February 25, 2010

Judge Posner says maybe it wouldn't have been so bad if FDR's Court-packing plan had passed.

"It would have increased turnover on the Court, reduced the average age of justices, made an appointment to the Court less prestigious, and made the justices more cautious about bucking strong political forces, because they would have learned that Congress was willing as well as able to rein them in. We would probably have been spared the excesses of the Warren Court, which turned Roosevelt’s idea of the 'living Constitution' on its head: where Roosevelt wanted the Court to stand aside so that the government could deal with the distinctive problems of modernity, the Warren Court responded to the surging crime rates of the 1950s and 1960s by increasing the rights of criminals."

That's snazzily put, but it's really saying the same old thing about judicial restraint. Deference to legislatures in FDR's day served a liberal goal, and the activists were the conservatives. In later decades, judicial activism was mobilized for liberal ends. Over time, conservatives and liberals have used both judicial restraint and judicial activism to suit their ends.

The more fundamental question is whether we'd be better off if the judicial branch were subordinated to the political branches. I would think that conservatives and liberals alike — the full range across the political spectrum — benefit from a system of separated powers with 3 branches that are well-balanced and strong within their own spheres.

We can fight forever about exactly what the 3 spheres of power really are and what constitutesproper balance — when courts should act and when they should defer to the democratic branches — but I balk at the invitation to be wistful about the missed opportunity to weaken and subordinate the courts.

20 comments:

jag said...

Judge Posner is slipping. Sad.

Elliott A said...

Without independent and strong courts with effective veto power over the administrative and legislative branches, there is no protection from the two branches in cahoots becoming dictatorial. The court provides a powerful check on legislation and administrative fiat. Without the courts as they are, we might not be a republic today.

Mark O said...

Snazzy? My mom said "snazzy."

David said...

Judge Posner is wrong about a bigger Supreme Court having a lower average age. The average age would be lower at the time when the Court was increased, but over time the same average age would reappear. In general, the long-term average age is

(average age at appointment)+.5*(Number of years lived after appointment)

This formula gives the same answer regardless of how large the SC is.

Sixty Grit said...

No one said there would be math!

WV - coubeat - FDR's packed court coubeat up your original 9.

Salamandyr said...

That seems to be a different kind of activism or restraint than what modern conservatives are arguing for. It seems to me, what conservatives want is for the court to be vigorous in opposing government overreach, and restrained in redefining our understanding of the Constitution.

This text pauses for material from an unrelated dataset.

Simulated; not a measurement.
{"formula": "Cu2HgSiTe2S2", "space_group": "C2", "property": "point defect", "of": {"defect": "F on Te's site"}, "method": {"name": "HSE06 supercell at one k-point, with the atoms held where r²SCAN left them after a search in PBEsol, and corrected for its size", "program": "VASP 6.6.1, with our DFT code for the band gap and the permittivities, and pydefect 0.10.1 for the correction"}, "notes": ["Only the nearest neighbours are listed, so longer bonds may be left out.", "The remaining notes are on the crystal's structure and ground state.", "r²SCAN puts Cu's and Ag's filled d levels too high, so such a compound's gap is typically 0.6 to 1.1 eV too narrow, and can close."], "caution": "Some of these results are doubtful; see the notes after them.", "values": {"host_band_gap_eV": 1.01}, "structure": {"cell": {"a": 12.314, "b": 5.816, "c": 5.8, "beta": 116.01}, "sites": [["Cu", "4c", 0.2499, 0, 0.3033], ["Hg", "2a", 0, 0.5007, 0], ["Si", "2b", 0, 0.0482, 0.5], ["Te", "4c", 0.1412, 0.7927, 0.861], ["S", "4c", 0.1261, 0.2376, 0.4032]], "relaxed_in": "r²SCAN", "starting_structure": "a calculated one from the Open Quantum Materials Database"}, "ground_state": {"method": "r²SCAN", "program": "our DFT code", "energy_above_hull_meV_per_atom": 76, "magnetic_order": "none"}, "notes_on_the_results": {"notes": ["Charges from +1 to −1 were calculated, in a supercell of 48 atoms whose images lie 10.8 Å apart. There, at one mean-value k-point, away from Γ, VASP relaxed twelve defect structures with PBEsol, and then, with r²SCAN, the best at each charge that the defect held. A relaxation stops, often at its first step in the second functional, once it is predicted to gain under 4 meV more in the first or 8 meV in the second, and that gain is counted. One that runs out of steps may have up to 50 meV left. The size correction (after Kumagai and Oba) uses a static permittivity of 12.1 to 15.4 by axis, from our DFT code's perturbation theory with r²SCAN. That functional gives this crystal a direct gap of only 0.39 eV, so the permittivity is a rough one, from a coarse k-mesh that avoids the points of high symmetry.", "VASP then ran HSE06 on three of the defect's structures and on the perfect cell, with the atoms held. Those are the states that were stable in r²SCAN or might become so, and the hybrid hasn't tested any other charge. The valence-band top is the perfect cell's highest level, moved by r²SCAN's step from its k-point to the true top, and the gap of 1.0 eV is HSE06's by our DFT code. These values leave out spin–orbit coupling, which narrows the ground state's gap by 0.04 eV.", "As the Fermi level rises through the gap, the defect's charge goes from +1 to −1. (+1/−1) lies 0.79 eV above the valence-band top and 0.22 eV below the conduction-band bottom. It takes more than one electron at once (negative U), and there the charge 0 lies 0.14 eV higher.", "Counting from the valence-band top, the study from r²SCAN's energies, in the same gap, has (+1/−1) unsettled at 0.66 eV.", "At a charge of +1, it has 1 Si at 1.61 Å, where Te had 1 Si at 2.53 Å, 2 Cu at 2.60 Å and 1 Hg at 2.79 Å (of which 2 Cu are now 3.60 to 3.69 Å away and 1 Hg is now 3.61 Å away), and lies 1.0 Å off the site. At a charge of −1, it has 1 Si at 1.62 Å and 1 Hg at 2.67 Å, where Te had 1 Si at 2.53 Å, 2 Cu at 2.60 Å and 1 Hg at 2.79 Å (of which 2 Cu are now 3.20 to 3.76 Å away), and lies 1.4 Å off the site, and one Hg atom has moved 1.5 Å towards the defect's site.", "Not every starting structure settled in the search for a distortion that traps an electron at a charge of +1, so a lower state at a charge of 0 may have been missed."], "on_the_method": {"known_error": "Twenty donors' levels were 0.13 eV from measured ones on average, but the eight deeper than 0.1 eV were 0.3 off and the worst 1.2."}}, "run_times": {"this_property": ["Our DFT code, r²SCAN single point (8 atoms, 48 k-points): 9 s on 4 vCPUs (AMD EPYC).", "Our DFT code, HSE06 single point with band energies (8 atoms, 75 k-points, bands at 2 k-points): 3.2 min on 16 vCPUs (Intel Xeon).", "Our DFT code, r²SCAN single point with band energies (8 atoms, 5×5×5 k-mesh, bands at 4 k-points): 17 s on 4 vCPUs (AMD EPYC).", "Our DFT code, r²SCAN DFPT permittivity and Born charges with their ground state (8 atoms, 50 k-points): 2.5 min on 16 vCPUs (AMD EPYC).", "Our DFT code, r²SCAN DFPT Γ-point phonons with their ground state (8 atoms, 50 k-points): 13 min on 16 vCPUs (Intel Xeon).", "pydefect, finite-size charge corrections, 16 runs: 2 to 3 s each on 4 vCPUs (AMD EPYC), summing to 38 s.", "Its runs, timed or not, include those on the perfect crystal, and the semilocal search for the defect's structures."]}}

Thomas Sowell pointed out a decade ago that a Court showing judicial restraint might actually look very activist, as it turned over the activist policies of its predecessors.

TMink said...

The three branches do rather well when they stick to their constitutional mandates. You know, back before President Wilson.

Trey

Cedarford said...

David said...
Judge Posner is wrong about a bigger Supreme Court having a lower average age. The average age would be lower at the time when the Court was increased, but over time the same average age would reappear. In general, the long-term average age is

(average age at appointment)+.5*(Number of years lived after appointment)

This formula gives the same answer regardless of how large the SC is.


Wrong, because David completely misses the point that FDR's "packing proposal" had a mandatory retirement/non-voting status provision. I think FDRs proposal was 70 or when a SCOTUS judge was so physically or mentally unfit as to be removed from voting status (like Reinquist, Thurgood, and Douglas were). And this would comport with other Fed employee policy. But - to ensure independent, judges could elect to stay on in Emitrius status.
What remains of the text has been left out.